A total eclipse also has partial-eclipse phases before and afterward. The partial phases take their time; the whole event usually runs about 3 hours from beginning to end.
What To Expect
A total eclipse is much more spectacular than a partial — not only because the sky and land get much darker, but especially because during totality we get a rare look at the Sun’s intricate, feathery corona: its outermost atmosphere, made mostly of free electrons and protons that are trapped in the Sun’s loopy, streaky magnetic field.
The partial phase of a solar eclipse can be seen from a large swath of the world. On August 21st that includes all of North America, Central America, and the northern part of South America.
But totality is reserved for a much smaller area. The dark center of the Moon’s shadow, the part where the Sun is completely blocked (the shadow’s umbra) is never more than about 160 miles wide by the time it reaches Earth, usually less. On August 21st, the narrow shadow-patch of totality will sweep across the United States from the Pacific to the Atlantic. That’s the part for which so many people are preparing to travel.
Your Eyes Are Worth Keeping
As you’ve probably heard many times, staring at the Sun’s dazzling surface, even when only part of it is in view, can damage your eyes and leave a permanent blind spot in your vision. Never stare at the bright Sun, whether a partial eclipse is in progress or not.
Instead, during the partial phases you need to look through a safe solar filter. One example is the kind that’s made to go over the front of a telescope. For viewing just by eye, all of the inexpensive little “eclipse glasses” that we have tested do just fine.
Or you can watch an image of the Sun as projected onto a piece of paper — using either a pinhole, which gives a very small, dim, crude image, or a pair of binoculars or a telescope, which project a much bigger, brighter, and sharper image onto paper.
While the Sun is hidden during totality, no filter is needed!
The Workings in 3D
So why don’t we get a solar eclipse at every new Moon, you might ask? How does the Moon usually sneak by unseen?
The answer is that the solar system is not perfectly flat. In particular, the orbits of the Moon and Earth do not lie in quite the same plane.
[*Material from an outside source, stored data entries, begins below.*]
Relaxed structures from a DFT study of Si on Se's site in As2Se3 (P21/c)

They can include metastable forms and reference structures, such as a clean host or a free molecule. Learned potentials proposed many of the starting structures, and made any amorphous part.

A periodic cell (As48Se71Si), relaxed in r2SCAN+rVV10:
120
Lattice="0.1042 9.9959 12.0943 -0.1042 9.9959 -12.0943 -12.9675 9.9959 -0.0064" pbc="T T T"
Se -2.614 11.936 -10.597
Se -6.458 15.877 -10.249
As -11.374 18.033 -9.248
As -4.117 12.863 -8.941
Si -0.863 11.592 -8.307
Se -4.684 10.783 -7.902
Se -12.776 17.034 -7.514
Se -8.447 16.994 -7.519
Se -2.204 13.394 -7.383
Se -6.694 13.771 -7.214
As -10.327 21.712 -6.201
As -6.099 11.711 -6.139
As -1.454 11.494 -5.979
As -2.735 8.216 -5.915
As -11.357 18.221 -5.91
As -7.034 18.22 -5.932
Se -2.083 6.167 -4.852
Se -2.081 16.124 -4.899
Se -10.716 16.171 -4.863
Se -6.407 16.167 -4.872
Se -4.639 12.941 -4.6
Se -8.931 12.969 -4.591
Se -8.957 22.899 -4.558
Se -0.222 12.958 -4.481
Se -4.241 9.069 -4.192
Se -4.217 19.047 -4.204
Se -12.863 19.071 -4.181
Se -8.542 19.075 -4.213
As -4.84 6.955 -3.198
As -0.516 6.953 -3.19
As -4.819 16.935 -3.21
As -0.523 16.927 -3.213
As -9.132 16.964 -3.207
As -10.327 11.959 -2.856
As -6.069 21.931 -2.862
As -6.012 11.969 -2.84
As -1.695 12.016 -2.787
As -10.384 21.915 -2.828
Se -10.905 14.091 -1.894
Se -6.599 14.085 -1.852
Se -2.303 4.07 -1.822
Se -2.289 14.129 -1.784
Se -10.938 24.053 -1.847
Se -6.238 7.969 -1.468
Se -1.915 7.96 -1.459
Se -10.535 17.983 -1.487
Se -6.21 17.96 -1.481
Se -1.92 17.965 -1.483
Se -8.743 11.187 -1.194
Se -4.423 11.197 -1.178
Se -8.785 21.159 -1.17
Se -4.494 21.177 -1.179
Se -0.089 1.194 -1.149
Se -0.146 11.188 -1.118
As -3.896 3.257 -0.167
As -12.371 13.244 -0.13
As -8.115 13.239 -0.129
As -3.812 13.245 -0.093
As -12.437 23.237 -0.098
As -8.166 23.231 -0.147
As -4.841 6.731 0.123
As -0.518 6.718 0.138
As -4.832 16.715 0.126
As -9.104 16.786 0.102
As -0.52 16.761 0.131
As -9.167 26.739 0.13
Se -8.503 8.793 1.182
Se -4.2 8.778 1.187
Se -12.853 18.768 1.185
Se -8.46 18.824 1.183
Se -4.194 18.772 1.177
Se -12.864 28.815 1.205
Se -10.945 12.033 1.441
Se -6.711 11.999 1.459
Se -2.406 11.999 1.487
Se -11.048 21.994 1.494
Se -6.745 22.015 1.461
Se -2.048 5.866 1.845
Se -10.615 15.915 1.794
Se -6.35 15.874 1.843
Se -2.017 15.892 1.853
Se -10.679 25.909 1.858
As -6.931 7.999 2.847
As -2.628 7.975 2.85
As -11.242 18.008 2.825
As -6.915 17.993 2.85
As -2.623 18.005 2.855
As -12.217 13.311 3.082
As -8.107 13.014 3.194
As -3.806 12.999 3.221
As -12.468 22.995 3.217
As -8.16 23.011 3.194
Se -8.702 10.885 4.178
Se -4.391 10.875 4.202
Se -0.08 10.879 4.219
Se -8.751 20.89 4.181
Se -4.024 6.943 4.576
Se -12.637 16.99 4.558
Se -8.345 16.994 4.572
Se -4.023 16.976 4.581
Se -10.753 13.817 4.886
Se -6.541 13.771 4.878
Se -2.228 13.774 4.89
Se -10.893 23.787 4.877
As -5.904 11.714 5.923
As -1.591 11.721 5.946
As -10.24 21.735 5.924
As -2.624 8.187 6.157
As -11.272 18.23 6.169
As -6.954 18.223 6.174
Se -10.627 16.186 7.241
Se -6.319 16.173 7.234
Se -4.52 12.938 7.531
Ge 11.024 10.825 10.49
Ge 5.553 10.877 10.458
Si 9.594 9.47 11.828
Ge 1.558 1.347 11.864
Ge 6.91 1.394 11.881
Si 4.218 4.061 11.876
Si 9.661 4.056 11.89
Ge 1.537 6.768 11.855
Ge 7.006 6.807 11.876
Si 4.168 9.561 11.864
Ge 10.959 8.11 13.214
Ge 5.588 8.242 13.205
Si 8.216 10.8 13.176
Ge 11.067 2.721 13.272
Si 2.906 5.405 13.261
Si 8.341 5.41 13.291
Si 2.863 10.881 13.329
Ge 5.559 2.788 13.377
Ge 9.594 1.246 14.506
Ge 4.263 6.85 14.62
Si 1.451 9.441 14.558
Si 1.585 4.074 14.659
Si 7.015 4.145 14.742
Si 6.909 9.546 14.675
Ge 4.167 1.397 14.826
Ge 9.637 6.78 14.76
Si 10.929 10.723 15.861
Si 8.367 2.661 15.969
Si 2.802 8.17 15.963
Ge 11.125 5.394 16.09
Ge 5.808 5.709 16.111
Si 8.268 8.248 16.074
Si 3.018 2.995 16.22
Ge 5.616 10.899 16.183
O 1.077 0.894 16.562
Si 10.069 3.622 17.239
Si 3.967 9.618 17.35
Si 7.312 1.176 17.435
Si 4.227 4.605 17.352
Si 1.832 6.584 17.386
Si 9.433 9.763 17.372
Si 0.793 2.018 17.694
O 2.292 2.656 17.715
Ge 6.931 7.198 17.746
O 3.066 5.636 17.912
O 8.406 10.935 17.93
H 3.05 10.563 18.049
O 5.01 3.975 18.638
H 9.646 3.995 18.602
O 1.119 7.219 18.708
O 9.995 8.974 18.705
O 6.819 2.02 18.752
Si 5.332 8.57 18.868
O 11.188 1.222 19.02
Si 6.324 3.425 19.385
O 7.542 4.503 19.437
O 9.6 6.415 19.444
Si 10.64 7.669 19.426
Si 8.008 6.063 19.608
O 5.942 9.852 19.733
O 4.731 7.545 20.017
Si 10.922 1.227 20.601
O 5.846 3.155 20.897
O 11.046 8.12 20.932
O 9.339 1.162 21.01
O 0.663 2.587 21.18
O 7.727 6.432 21.189
Si 5.655 10.398 21.23
O 0.726 10.772 21.197
O 4.707 0.809 21.33
O 3.26 2.929 21.613
Si 4.532 7.686 21.616
Si 4.751 2.363 21.766
O 1.606 4.955 21.838
Si 10.988 9.436 21.86
O 7.068 10.823 21.878
O 3.011 7.279 21.981
O 4.908 9.207 22.049
Si 8.617 0.224 22.121
Si 1.765 3.343 22.062
O 9.422 9.718 22.202
O 5.482 6.682 22.449
Si 7.013 6.219 22.622
Si 2.311 6.064 22.775
O 7.049 4.67 23.128
O 0.907 9.174 23.23
O 5.288 2.585 23.292
O 8.718 0.964 23.569
O 1.433 2.918 23.601
O 3.447 5.248 23.604
O 7.673 7.141 23.79
O 1.28 6.645 23.872
Si 6.251 3.625 24.073
H 2.046 3.23 24.275
Si 0.703 8.064 24.377
O 10.031 7.86 24.648
O 7.309 2.731 24.931
Si 8 1.28 24.954
Si 3.93 5.165 25.128
Si 8.562 7.461 25.092
O 5.379 4.463 25.15
O 7.013 11.002 25.455
O 1.418 8.534 25.728
O 2.805 4.2 25.822
O 4.004 6.613 25.817
O 9.294 1.491 26.025
O 8.622 6.128 26.023
O 8.012 8.665 26.024
O 5.454 8.823 26.188
H 2.877 10.561 26.152
Si 6.818 9.678 26.399
O 0.787 2.679 26.636
Si 10.112 2.699 26.58
Si 2.19 9.444 26.809
Si 4.544 7.679 26.913
Si 2.069 3.637 27.129
O 9.366 3.934 27.144
Si 8.912 5.505 27.463
O 3.275 8.461 27.545
O 3.053 2.668 27.926
O 1.112 10.047 27.863
O 6.865 10.229 27.915
O 5.277 4.132 27.965
O 1.497 4.859 27.976
O 5.381 6.828 28.016
O 10.154 6.214 28.223
O 7.578 5.396 28.333
O 5.286 1.442 28.351
Si 4.518 2.835 28.608
Si 5.984 5.451 28.629
Si 6.11 0.219 29.05
Si 11.421 5.588 29.061
Si 0.852 10.183 29.458
O 1.429 6.666 29.847
O 10.252 9.658 29.84
O 5.095 10.133 29.845
H 7.785 7.295 29.881
O 1.038 0.833 29.967
O 7.231 0.892 29.984
O 10.793 4.446 29.994
H 1.861 9.398 30.148
O 4.305 3.174 30.168
O 5.741 5.367 30.228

If you drew Earth’s orbit around the Sun on a flat sheet of paper, the Moon’s orbit around Earth would be tilted 5° out of the paper, floating a little above and below it except where the planes intersect. Eclipses happen only when both the Sun and Moon are close to this intersection, along what’s called the line of nodes.
A 5° tilt might not seem like much. But it’s 10 times the ½° width of the Sun as we see it in the sky. So, when new Moon happens somewhere other than at the line of nodes, the Moon has plenty of room to pass north or south of the Sun without crossing it. That’s why solar eclipses are uncommon.
Eclipses of the Moon
What about lunar eclipses? I haven’t mentioned them yet. These happen whenever the Earth-Moon geometry is reversed: when the Moon passes through Earth’s shadow. This is such a different kind of event that solar and lunar eclipses hardly both deserve to have the same name “eclipse”!
Why not? With a lunar eclipse, instead of something hiding something else as seen by you, you’re just seeing the Moon get shaded. And, the Moon never goes completely dark. Think of covering the Sun in the sky with your hand, versus looking at your hand’s shadow on the ground. Two different things.
During a lunar eclipse, people on the entire side of the world facing the Moon all see the same thing happening to the Moon at once, just like friends around you can all see the shadow of your hand on the ground. But when you cover the Sun with your hand, the Sun disappears only for you, not for the people off to the side. That’s part of what makes a total solar eclipse rare and special.